Floorplans for both Rosewell in Gloucester Co., Va., and the Nelson House in Yorktown, Va., are available at _Neck_Tour.pdfhttp://research.history.org/Files/ArchRes/VAF_2002_Northern

5 Responses to MYTH #1: Houses didn’t have closets in colonial days because people wanted to avoid paying the closet tax.

  1. Katherine Keena says:

    Fabulous! thanks so much!

  2. Andrea says:

    The phrase “off-the-peg” in the fashion industry relates to the old (and still done) practice of hanging clothing on nails or pegs.

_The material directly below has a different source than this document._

DFT results

Within r²SCAN+rVV10, B2 RuAl (Pm-3m) ((001)-plane biaxial strain: +2%) is found to have a calculated band gap of 0.00 eV. As measured, unstrained RuAl (Pm-3m) has a band gap of 0 eV (metallic, no gap). A free-standing 2D crystal of ordered SnS1.25Se0.75 (uniaxial strain εyy = -1%, y in-plane and ⊥ shortest lattice vector) was studied in DFT (LDA), where its energy relative to the unstrained cell equals 0.973 meV/atom and its uniaxial stress, positive in tension equals -0.706 N/m. PtNiGe2 (Pmn21) (-1% uniaxial strain along [010]) was studied in DFT-PBE, where its density of states within about 0.2 eV of the Fermi level equals 0.327 states/eV per atom. Within PET-MAD-S 1.6 (machine-learned potential), BeNi (Pm-3m) (-0.8% biaxial strain in the (001) plane) (remark: without LO-TO splitting) is found to have a highest zone-center phonon of 504 cm-1. Within HSE06@PBE, HfGeSi2O8 (C2) is found to have a calculated band gap of 6.26 eV. Within MACE-MPA-0 (machine-learned potential), SrBaHfSnO6 (P4/mmm) is found to have a shear modulus (Hill average) of 90.29 GPa, a Young's modulus (Hill average) of 224.6 GPa, an elastic constant C11 of 283.5 GPa, an elastic constant C12 of 78.09 GPa, an elastic constant C13 of 77.27 GPa and an elastic constant C33 of 282.0 GPa. hexagonal NiCu (P-6m2) (-3% biaxial (0001) strain at constant perpendicular cell length) was studied in DFT-PBEsol (remark: doubtful), where its mean distance to the nearest neighbour equals 2.400 Å, its shortest distance from Cu to its first shell of neighbours equals 2.400 Å and its longest distance from Cu to its first shell of neighbours equals 2.512 Å. Within HSE03, a free-standing 2D crystal of ordered W0.5Mo0.5S2 is found to have a calculated smallest direct gap of 2.215 eV. TiNiP (Pnma) was studied in DFT-PBE, where its formation energy equals -1.08 eV/atom. Within DFT-PBE, Zn3SSeTe (P3m1) (-0.75% biaxial strain in the (0001) plane) is found to have a calculated band gap of 0.29 eV. rhombohedral CrZrCN (R3m) ((0001)-plane biaxial strain: -0.5%) was studied in r²SCAN+rVV10 (remark: not the ground state), where its calculated band gap equals 0.00 eV. Within DFT-PBEsol, OsCoNiSi6 (P3m1) is found to have a calculated band gap of 0.00 eV. Within PW91, 4H-Ag (P6_3/mmc) (initial symmetry P63/mmc) (remark: doubtful) is found to have a mean Fermi velocity of 13.66 10⁵ m/s. Within DFT-HSE06, a sheet of AgBr is found to have an electron affinity of 4.14 eV. Within HSE06@PBE, w-BN (P63mc) (-1.5% uniaxial strain along [0001]) is found to have a calculated band gap of 6.60 eV. Experiment gives unstrained BN (h-BN, P63/mmc) a band gap of 6.1 eV. Within PET-OMat-S (machine-learned potential), trigonal ordered Sn0.25Si0.75 (P3m1) is found to have a volume of 23.9 Å³/atom.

    Love this blog! Keep up the great work. :D

  3. Evan says:

    The version I’ve always heard is not that closets themselves were taxed, but that houses were taxed according to the number of rooms, and built-in closets counted as rooms. So it’s not a tax ON closets, but just that closets were included in the tax assessment. Is there any truth to this either?

    • marymiley says:

      No, closets were not considered rooms.
      During the colonial period, each colony had its own tax structure. Property taxes were usually levied on certain things (land, livestock) at fixed rates. I am not aware of any colony that had a tax on number of rooms in a dwelling. As the nineteenth century progressed, states gradually shifted to taxes based on the value of the property, rather than the specific number of acres or number of horses. This was seen as more fair, and I think we would agree with that today. If a house is being valued, all amenities, including closets, if any, would be taken into consideration. (See http://eh.net/encyclopedia/article/fisher.property.tax.history.us for details.)

  4. Last summer we visited historic Colborne Lodge in High Park, Toronto, and I remember that we were treated to this closet tax myth. Apparently this tax structure was not only prevalent in New England but even spread to Upper Canada!